Master's student, School of Information Technology and Engineering, Kazakh-British Technical University, Kazakhstan, Almaty
EFFICIENT IMAGE RECOGNITION ON MOBILE DEVICES: ALGORITHMS, CHALLENGES AND SOLUTIONS
УДК 004.6
ABSTRACT
The increasing popularity of intelligent mobile applications resulted in a high demand for image recognition capabilities in mobile devices. Nevertheless, integrating sophisticated computer vision architectures into mobile platforms continues to pose substantial engineering challenges, primarily attributed to limited computational capacity, power consumption constraints, and the stringent demands of real-time operation. This work presents a systematic comparative study of contemporary image recognition methodologies adapted for mobile deployment. The investigation encompasses lightweight convolutional neural network (CNN) architectures - notably MobileNet and EfficientNet family models - in conjunction with established model compression strategies, including quantization and weight pruning. Hardware-aware optimization techniques exploiting mobile graphics processing units (GPUs) and dedicated neural processing units (NPUs) are further examined.
For empirical validation, a proof-of-concept mobile application was implemented and evaluated across a heterogeneous set of devices representing diverse hardware configurations. Performance characterization was conducted along three principal dimensions: inference latency, classification accuracy, and energy consumption. The experimental outcomes indicate that applying model optimization strategies yields latency and energy reductions in the range of 40–60%, while incurring only marginal accuracy loss of approximately 1–3%, with variation subject to the specific model architecture and target hardware platform.
АННОТАЦИЯ
Стремительное распространение интеллектуальных мобильных приложений существенно усилило потребность в системах распознавания изображений, функционирующих непосредственно на устройстве. Тем не менее интеграция сложных архитектур компьютерного зрения в мобильные платформы по-прежнему представляет значительные инженерные трудности, обусловленные прежде всего ограниченной вычислительной мощностью, ограничениями энергопотребления, а также жёсткими требованиями к работе в режиме реального времени.

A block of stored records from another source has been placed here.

Computed values

La2PdCuGe2 (P-6m2, no. 187); r2SCAN+SOC; volume: 23 Å³/atom
SrI2 (strontium iodide) (R-3m, no. 166); GW (G0W0 from PBE); computed Eg (direct): 5.806 eV
Ga2AlBP4 (P3m1, no. 156); vdW-DF3-opt1; computed bandgap: 0.6 eV
RhAsS (Pmn21); r2SCAN; lattice parameter a: 3.661 Å; unit-cell parameter b: 4.743 Å; cell length c: 5.816 Å; density ρ: 6.903 g/cm³; mean nearest-neighbour distance: 2.338 Å; average distance d_avg from S to the 4 nearest atoms: 2.396 Å [measured: RhAsS (pyrite-type derivative): density = 7.22 g/cm³ (298 K, X-ray density)]
MgSnPAs (R3m, no. 160); r2SCAN; volume: 26 Å³/atom
MgRh2NiC (P4/mmm, no. 123); PBEsol; heat of formation: -0.3 eV atom⁻¹
LaSc2AlN4 (Pmmm, no. 47); HSE06; computed Eg (direct): 0.729 eV; mh* (harmonic average over directions): 0.584 m_0
Zn2Cd3S3Se2 (R3m); PBEsol; frequency of the lowest Γ-point optical mode (negative values denote imaginary frequencies): 25.33 cm^-1
TiNb2WN4 (Pmm2, no. 25); r2SCAN; volume: 10 Å³/atom
Na3LuI6 (R3); PBEsol; elastic-constant Debye temperature TD: 114.1 K
LiCa4B3N6 (Im-3m); PBEsol (remark: without LO-TO splitting); highest optical phonon frequency at Γ: 1735 cm^-1
MgCu2GeTeSe3 (Cm, no. 8); PET-OMAD-S (machine-learned potential); volume: 24 Å³/atom
ZnInGaSe2STe (P1, no. 1); HSE06; frequency of the lowest Γ-point optical mode (negative values denote imaginary frequencies): 65.78 cm^-1
Sr2OI2 (Ibam, no. 72); HSE06+BSE; n at 589 nm including e–h interaction: 2.132
Ta2WB6 (R-3m, no. 166); LDA (VWN); DOS within ~0.4 eV of EF: 0.361 states/eV per atom
TiMoN2 (Pmmn, no. 59); r2SCAN; electron-phonon coupling strength λ: 0.158; electron mean free path at 300 K: 14.68 nm
YbAgRuSi2 (F222, no. 22); r2SCAN; alloy formation enthalpy from the I4/mmm parent compounds YbRu2Si2 and YbAg2Si2: 123.3 meV per atom
Ba2Au (P-3m1, no. 164); optB86b-vdW; volume: 47 Å³/atom
Ta2GaB (P63/mmc); PET-OMat-S (machine-learned potential) (remark: without LO-TO splitting); highest optical phonon frequency at Γ: 687 cm^-1
Sc2HfTe4 (Cmmm, no. 65); HSE06; incompressibility: 52 GPa
ZnN6 (P21/c, no. 14), biaxially strained by +0.5% in the (100) plane; rVV10; volume: 14 Å³/atom
RbLi7O4 (P-43m, no. 215); PBEsol; volume: 11 Å³/atom
Zn3Se2Te (C222); PBE0-1/3+SOC; computed Eg (direct): 2.215 eV
Rb2PdTeSe (Imm2, no. 44); TASK (remark: doubtful); mh* (harmonic average over directions): 1.285 m_0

Computed values

Within hybrid DFT (HSE06), TbNiC₂ (Amm2) is found to have a calculated band-gap energy of 0.00 eV. Within PBE0, PbLa₂Nb₂O₉ (I4/mmm) is found to have a calculated band-gap energy of 3.41 eV. As measured, unstrained LuVO4 (I41/amd) has a band gap of 3.87 eV (luminescence excitation spectra). scheelite lutetium orthovanadate (+2.4% uniaxial strain along [100], other dimensions held) was studied in hybrid DFT (HSE06), where its calculated band-gap energy equals 4.08 eV. LuHBrI (P-3m1) was studied in HSE06+D3(BJ), where its calculated band-gap energy equals 4.02 eV. Within hybrid DFT (HSE06), Hf₂ZrSiC₄ (P3m1) (P3m1 order with 40% unlike pairs) is found to have a calculated band-gap energy of 1.76 eV. SnPtO₄ (Cmmm) (-0.75% biaxial strain in the (100) plane) was studied in r2SCAN+D3(BJ), where its calculated band-gap energy equals 0.24 eV. Sr2TaNbN2O4 (I4) was studied in DFT (r2SCAN), where its calculated band-gap energy equals 1.78 eV. Within hybrid DFT (HSE06), TaW₃Pt₂ (Cmmm) is found to have a calculated band-gap energy of 0.00 eV. Within hybrid DFT (HSE06), MoAl₅ (R-3c) is found to have a calculated band-gap energy of 0.00 eV. HfPt₂SSe₅ (Cm) was studied in HSE06+D3, where its calculated band-gap energy equals 1.17 eV. BaFeS2O8 (P-3m1) (-0.75% uniaxial strain along [0001]) was studied in DFT (r2SCAN), where its calculated band-gap energy equals 0.84 eV. In experiments on unstrained Nb3B4 (Immm), the band gap is 0 eV (metallic, no gap). Within MS2, Nb3B4 (Immm) (+0.8% biaxial strain in the (010) plane) is found to have a calculated band-gap energy of 0.00 eV. In the lab, MoSe2 (3-layer polytype, R3m) shows an optical gap of 1.51 eV (nanostructure, 2 layers, photoluminescence). Within MVS, 3R-molybdenum diselenide (R3m) is found to have a calculated band-gap energy of 0.97 eV. Bi₂YS₄Cl (C2/m) was studied in M06-HF, where its calculated band-gap energy equals 6.92 eV. Within DFT (r2SCAN), CoNi₂InSb (P-6m2) (-0.75% uniaxial strain along [1-100]) is found to have a calculated band-gap energy of 0.00 eV. BiAs₃Se₆ (P2₁/m) (-0.75% biaxial strain in the (001) plane) was studied in B3LYP, where its calculated band-gap energy equals 1.54 eV. Within PBEsol+DMFT, NiWSe₄ (P2/c) is found to have a calculated band-gap energy of 0.00 eV. ordered Sn₀.₅Si₀.₁₂₅Ge₀.₃₇₅ (Pmm2) was studied in SOGGA, where its calculated band-gap energy equals 0.00 eV. Within HSE12s, Pu₂O₂S (plutonium(III) oxysulfide) (P-3m1) (+1.6% uniaxial strain along [0001]) is found to have a calculated band-gap energy of 1.40 eV. As measured, unstrained Cu2ZnSiTe4 (tetragonal, I-42m) has a band gap of 1.47 eV. Within M06-HF, stannite Cu2ZnSiTe4 (I-42m) (+1.6% biaxial strain in the (001) plane) is found to have a calculated band-gap energy of 5.71 eV. Mg₂PbSnS₄ (P2/m) was studied in hybrid DFT (HSE06), where its calculated band-gap energy equals 1.10 eV. Within PBEsol+D3(BJ), Cs₂PbTe₂ (Ibam) (-2.4% biaxial strain in the (001) plane) is found to have a calculated band-gap energy of 1.61 eV. Measurements on PdIn (Pm-3m) find a band gap of 0 eV (B2, a metal, no gap). CsCl-type PdIn was studied in SCAN+rVV10, where its calculated band-gap energy equals 0.00 eV. Within DFT (r2SCAN), Hf₇AlC₂N₂ (Pmm2) (+1.5% biaxial strain in the (001) plane) is found to have a calculated band-gap energy of 0.00 eV.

В данной работе представлено систематическое сравнительное исследование современных методов распознавания изображений, адаптированных для развёртывания на мобильных устройствах. В рамках исследования рассматриваются облегчённые архитектуры свёрточных нейронных сетей (СНС) - в частности, модели семейств MobileNet и EfficientNet - в совокупности с апробированными методами компрессии моделей, включая квантование и прореживание весов. Дополнительно анализируются аппаратно-ориентированные методы оптимизации, использующие мобильные графические процессоры (GPU) и специализированные нейронные процессоры (NPU).

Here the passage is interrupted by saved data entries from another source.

SOGGA11 gives Cl₆OSTi (space group P-1) ((001) plane strained biaxially by -1%) (remark: doubtful) a CBM effective mass of 3.42 mₑ.
rev-vdW-DF2 predicts that CN6O (space group Pnma) (+2.25% biaxial strain in the (001) plane, other dimensions held) (remark: doubtful: two programs disagree under rev-vdW-DF2) has a CBM effective mass of 3.49 mₑ.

{"formula": "cubic Cd2Sn3O8", "sg": "P4332, no. 212", "xc": "r2SCAN", "calculated density [g cm⁻³]": 6.31, "E_hull (compound itself excluded from the hull) [meV/atom]": 53, "cohesive energy [eV per atom]": 4.31}
{"formula": "hexagonal CaIn2P2", "sg": "P63/mmc, no. 194", "xc": "DD-RSH-CAM with spin-orbit coupling", "calculated smallest vertical gap relative to the band gap Eg, both from DD-RSH-CAM [eV]": 0.08}
{"formula": "(010) orthorhombic GaTiTaO6 surface", "sg": "Pna21, no. 33", "xc": "r2SCAN", "ionization potential (IP) [eV]": 7.73}
{"formula": "Ca2Ge", "sg": "Pnma", "xc": "DD-RSH-CAM with spin-orbit coupling", "calculated smallest vertical gap relative to the band gap Eg, both from DD-RSH-CAM [eV]": 0.00}
{"formula": "Ca2ScTaO6", "sg": "P21/c", "case": "(001) surface", "xc": "r2SCAN", "E_surf [J m-2]": 1.36}
{"formula": "orthorhombic Tl2S5", "sg": "P212121, no. 19", "xc": "a fit to the RPA's screening (on r²SCAN's bands)", "inverse screening length [Å⁻¹]": 1.21}
{"formula": "(103) tetragonal VFe4Co surface", "sg": "P4/mmm, no. 123", "xc": "r2SCAN", "workfunction [eV]": 4.80}
{"formula": "monoclinic InIrO4", "sg": "P21/c, no. 14", "xc": "r²SCAN+DMFT at 600 K, paramagnetic, with an assumed rate for phonons", "remark": "with mostly assumed scattering", "DMFT resistivity at 600 K [uOhm cm]": 155}
{"formula": "rhombohedral Bi2MgTiO6", "sg": "R3, no. 146", "xc": "r²SCANh", "total (electronic + ionic) dielectric constant": 39.5}
{"formula": "Dy3Co2Ga9", "sg": "Immm", "xc": "r2SCAN", "remark": "4f moments left out", "largest atom-resolved magnetic moment [μB]": 1.17, "magnetization [T]": 0.00, "absolute value of the spin polarization at EF [%]": 0.00, "energy by which FM order is favored over the best competing order [meV per magnetic atom]": -38}
{"formula": "tetragonal Pd5InAl2", "sg": "I4/mmm, no. 139", "case": "wavelength: 633, thickness: 10", "xc": "PBEsol", "minimum ħω_p over polarizations [eV]": 5.56, "ratio of the second-largest to the largest principal plasma energy": 0.85, "reflectance R at λ = 633 nm [%]": 63, "Q_LSP (−ε′/ε″) at 633 nm": 0.62, "lightness in CIE L*a*b* colour space": 80, "color coordinate a*": 1}
{"formula": "monoclinic Cu2CoSiO5", "sg": "C2/m, no. 12", "xc": "Boltzmann equation in the hybrid HSE06", "remark": "without scattering by spins", "κL,max/κL,min at 300 K (HSE06, BTE)": 2.53, "min. principal κL (300 K, BTE, HSE06) [W/m-K]": 1.69, "average lattice thermal conductivity at 300 K from the Boltzmann transport equation (HSE06) [W/m-K]": 2.92}
{"formula": "monoclinic InAlTe3", "sg": "Cc, no. 9", "xc": "r2SCAN", "atomic volume [Å^3/atom]": 35.1}
{"formula": "orthorhombic Nb3WTe2S6", "sg": "Imm2, no. 44", "xc": "rev-vdW-DF2", "atomic volume [Å^3/atom]": 20.9}
{"formula": "perovskite CdHfO3", "case": "temperature: 300", "xc": "HSE06", "lattice thermal conductivity along the most conductive direction at 300 K from the Boltzmann transport equation with HSE06 [W/m-K]": 3.69, "mean phonon thermal conductivity κph at 300 K for isotopically pure material (Boltzmann transport, HSE06) [W/m-K]": 3.46, "fraction of the scattering of heat-carrying phonons arising from four-phonon (4ph) processes in an HSE06 Boltzmann transport calculation at 300 K [%]": 21.6, "phonon mean free path at which the normalized cumulative κL reaches 0.5 (BTE with HSE06, T = 300 K) [nm]": 7.6, "a-axis lattice thermal conductivity at 300 K (BTE, HSE06) [W/m-K]": 3.33, "lattice thermal conductivity along the b axis at 300 K from the Boltzmann transport equation with HSE06 [W/m-K]": 3.69}
{"formula": "trigonal CaMg2Bi2", "sg": "P-3m1, no. 164", "xc": "G0W0@r²SCAN, with spin-orbit coupling where it matters, at 300 K", "G0W0 hole density-of-states effective mass [mₑ]": 0.26}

Для эмпирической верификации была реализована экспериментальная мобильная версия приложения, протестированная на гетерогенном наборе устройств с различными аппаратными конфигурациями. Оценка производительности проводилась по трём ключевым параметрам: задержка вывода, точность классификации и энергопотребление. Результаты экспериментов свидетельствуют о том, что применение методов оптимизации моделей обеспечивает снижение задержки и энергопотребления в диапазоне 40–60%, при этом потери точности составляют лишь около 1–3% и варьируются в зависимости от конкретной архитектуры модели и целевой аппаратной платформы.
Keywords: Image recognition, Lightweight CNN, Model Quantization, Edge Computing, MobileNet, EfficientNet
Ключевые слова: Распознавание изображений, Свёрточные нейронные сети, Квантование модели, Прореживание весов, Нейронный процессор (NPU), Задержка вывода, Энергоэффективность
Introduction
With mobile devices accounting for more than 90% of global internet access, the need for efficient on-device processing-particularly in image recognition-has become critical [1]. However, limited computational resources and energy constraints pose significant challenges to deploying deep learning models on mobile platforms. High-performing image recognition algorithms are designed for high-performance computing environments involve considerable pro-processing capacities, making them unavailable for cell phones with limited computational resources, battery constraints and real-time processing needs. When deep learning models such as convolutional neural networks (CNNs) have attained re-remarkable accuracy [2], use in mobile devices tends to create issues such as high memory, high-latency consumption, energy wastage. Current optimization methods, including model quantization, pruning, and edge computing, as have been, but a gap remains in achieving a balance among resource efficiency, speed, and accuracy efficiency [3]. Accordingly, there’s a critical need to develop improved image recognition algorithms developed for mobile phones that make them light, efficient, able to offer excellent performance at a price accuracy.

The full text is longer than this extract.